Our little patch of heaven isn’t so much of a haven anymore. At least not for the feathered residents.
Last week, on a lovely dry, crisp, cold, clear, windy day, I was inside the house with the Little Paddler. She hasn’t been well. She’s snotty and chesty and has been really clingy and not sleeping well. In a word – miserable. I was planning on hunkering down by the fire for the day. Then I heard a lot of squawking and flapping. The Guard Dog took off but came back fairly quickly. I thought it must just be the wind. Did I mention it was windy? I could feel the house rocking on its posts in the really big gusts. All was quiet for another five minutes or so and then there was another bout of squawking and flapping and a duck and hen went racing past the door. I let the Guard Dog out.

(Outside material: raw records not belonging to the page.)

Relaxed crystal structures

Cr2O3 (R-3c), relaxed in r2SCAN+U+rVV10:
{"group": "R-3c", "cell": {"a": 4.955, "c": 13.6}, "sites": [["Cr", "12c", 0, 0, 0.3475], ["O", "18e", 0.3061, 0, 0.25]]}

Ca2Cr2O5 (Ima2), relaxed in r2SCAN+U+rVV10:
{"group": "Ima2", "cell": {"a": 14.912, "b": 5.506, "c": 5.319}, "sites": [["Ca", "8c", 0.104, 0.021, 0.49], ["Cr", "4a", 0, 0, -0.0049], ["Cr", "4b", 0.25, 0.9343, 0.9416], ["O", "8c", 0.9867, 0.2519, 0.2437], ["O", "8c", 0.1356, 0.0578, 0.0055], ["O", "4b", 0.25, 0.8814, 0.5864]]}

Cr3(PO4)2 (C2), relaxed in r2SCAN+U+rVV10:
{"group": "C2", "cell": {"a": 5.636, "b": 9.249, "c": 6.288, "beta": 117.31}, "sites": [["P", "2a", 0, 0, 0], ["P", "2b", 0, 0.2579, 0.5], ["Cr", "2a", 0, 0.3641, 0], ["Cr", "2a", 0, 0.6633, 0], ["Cr", "2b", 0, 0.6016, 0.5], ["O", "4c", 0.2313, 0.1084, 0.1492], ["O", "4c", 0.0954, 0.903, 0.8582], ["O", "4c", 0.0477, 0.356, 0.3297], ["O", "4c", 0.2437, 0.1578, 0.6439]]}

CsCrO2 (Pna21), relaxed in r2SCAN+U+rVV10:
{"group": "Pna2_1", "cell": {"a": 5.576, "b": 8.984, "c": 5.811}, "sites": [["Cs", "4a", 0.9869, 0.6226, 0], ["Cr", "4a", 0.9701, 0.1268, -0.007], ["O", "4a", 0.1576, 0.2964, 0.0282], ["O", "4a", -0.0034, 0.9745, 0.2107]]}

Cr2GeO6 (P21), relaxed in r2SCAN+U+rVV10:
{"group": "P2_1", "cell": {"a": 5.267, "b": 4.392, "c": 7.299, "beta": 93.43}, "sites": [["Ge", "2a", 0.0832, 0, 0.835], ["Cr", "2a", 0.4181, 0.001, 0.1673], ["Cr", "2a", 0.7494, 0.0004, 0.5007], ["O", "2a", 0.8822, 0.3015, 0.9367], ["O", "2a", 0.2863, 0.6988, 0.7324], ["O", "2a", 0.2116, 0.3014, 0.2653], ["O", "2a", 0.62, 0.6957, 0.0681], ["O", "2a", 0.5489, 0.3021, 0.6008], ["O", "2a", 0.949, 0.694, 0.396]]}

Cr2O3F (Cc), relaxed in r2SCAN+U+rVV10:
{"group": "Cc", "cell": {"a": 5.929, "b": 8.932, "c": 5.373, "beta": 123.6}, "sites": [["Cr", "4a", 0.9975, 0.8741, 0.995], ["Cr", "4a", 0.5317, 0.8604, 0.0246], ["O", "4a", 0.8574, 0.0287, 0.7014], ["O", "4a", 0.6741, 0.7196, 0.3227], ["F", "4a", 0.3671, 1.024, 0.712], ["O", "4a", 0.1654, 0.7273, 0.3125]]}

CrOF2 (Cc), relaxed in r2SCAN+U+rVV10:
{"group": "Cc", "cell": {"a": 8.314, "b": 4.72, "c": 5.083, "beta": 121.67}, "sites": [["Cr", "4a", 0.995, 0.2236, 0.003], ["F", "4a", 0.2499, 0.1047, 0.2509], ["O", "4a", 0.9269, 0.0689, 0.2442], ["F", "4a", 0.068, 0.5673, 0.2501]]}

NiCrO3 (R3c), relaxed in r2SCAN+U+rVV10:
{"group": "R3c", "cell": {"a": 4.924, "c": 13.389}, "sites": [["Ni", "6a", 0, 0, 0.296], ["Cr", "6a", 0, 0, -0.0068], ["O", "18b", 0.0313, 0.3564, 0.0615]]}

MgCrO3 (Pc), relaxed in r2SCAN+U+rVV10:
{"group": "Pc", "cell": {"a": 7.265, "b": 4.986, "c": 5.286, "beta": 94.53}, "sites": [["Mg", "2a", 0, 0.2471, 0], ["Mg", "2a", 0.4994, 0.2526, 0.0003], ["Cr", "2a", 0.2134, 0.2503, 0.5815], ["Cr", "2a", 0.7124, 0.254, 0.5825], ["O", "2a", 0.1248, 0.0612, 0.3016], ["O", "2a", 0.252, 0.4224, 0.9122], ["O", "2a", 0.4477, 0.1257, 0.6079], ["O", "2a", 0.6275, 0.4558, 0.2857], ["O", "2a", 0.7538, 0.0637, 0.9178], ["O", "2a", 0.9475, 0.3778, 0.6125]]}

Cr2O3F (Amm2), relaxed in r2SCAN+U+rVV10:
{"group": "Amm2", "cell": {"a": 2.953, "b": 6.175, "c": 6.512}, "sites": [["Cr", "2a", 0, 0, 0], ["Cr", "2b", 0.5, 0, 0.4655], ["O", "2a", 0, 0, 0.2886], ["O", "4e", 0.5, 0.199, 0.9875], ["F", "2a", 0, 0, 0.681]]}

BaCrO3 (Cc), relaxed in r2SCAN+U+rVV10:
{"group": "Cc", "cell": {"a": 5.734, "b": 9.868, "c": 4.829, "beta": 92.31}, "sites": [["Ba", "4a", 0, 0.1663, 0], ["Cr", "4a", 0.0024, 0.4879, 0.741], ["O", "4a", 0.0133, 0.3459, 0.5085], ["O", "4a", 0.2203, 0.4177, 0.0292], ["O", "4a", 0.2713, 0.0646, 0.4691]]}

PbCrO3 (R3c), relaxed in r2SCAN+U+rVV10:
{"group": "R3c", "cell": {"a": 5.463, "c": 13.253}, "sites": [["Pb", "6a", 0, 0, 0], ["Cr", "6a", 0, 0, 0.2411], ["O", "18b", 0.4386, 0.0058, 0.9859]]}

Then I got a better look at Crispy. There was blood streaming down her neck as she headed for the compost bins at the top corner by the woods. Don’t go there, I thought. The fox will definitely get you. I hurriedly bundled the Little Paddler up and we headed out to try and steer Crispy away from the woods. But by the time we got there, I couldn’t see her anywhere. I started to search. Then I spotted a lump of white feathers with odd black patches. Crispy doesn’t have black patches. It was a hen. I couldn’t believe it. No sign of any other birds nearby. I headed back in to get the Little Paddler wrapped up in a sling and under my jacket and returned to the scene of the crime to dispose of the body. Except there was no body. Just a handful or two of feathers to tell me I hadn’t imagined it. I stood and looked. A few feet away from me just inside the woods, crouched a big fox cub hunkering down over my now deceased hen. It was at least half a minute before he spotted me and took off. If only I had my camera. So, like a good little blogger, I came back in to get my camera. By the time I got back to the ditch, the hen and the fox cub were both gone.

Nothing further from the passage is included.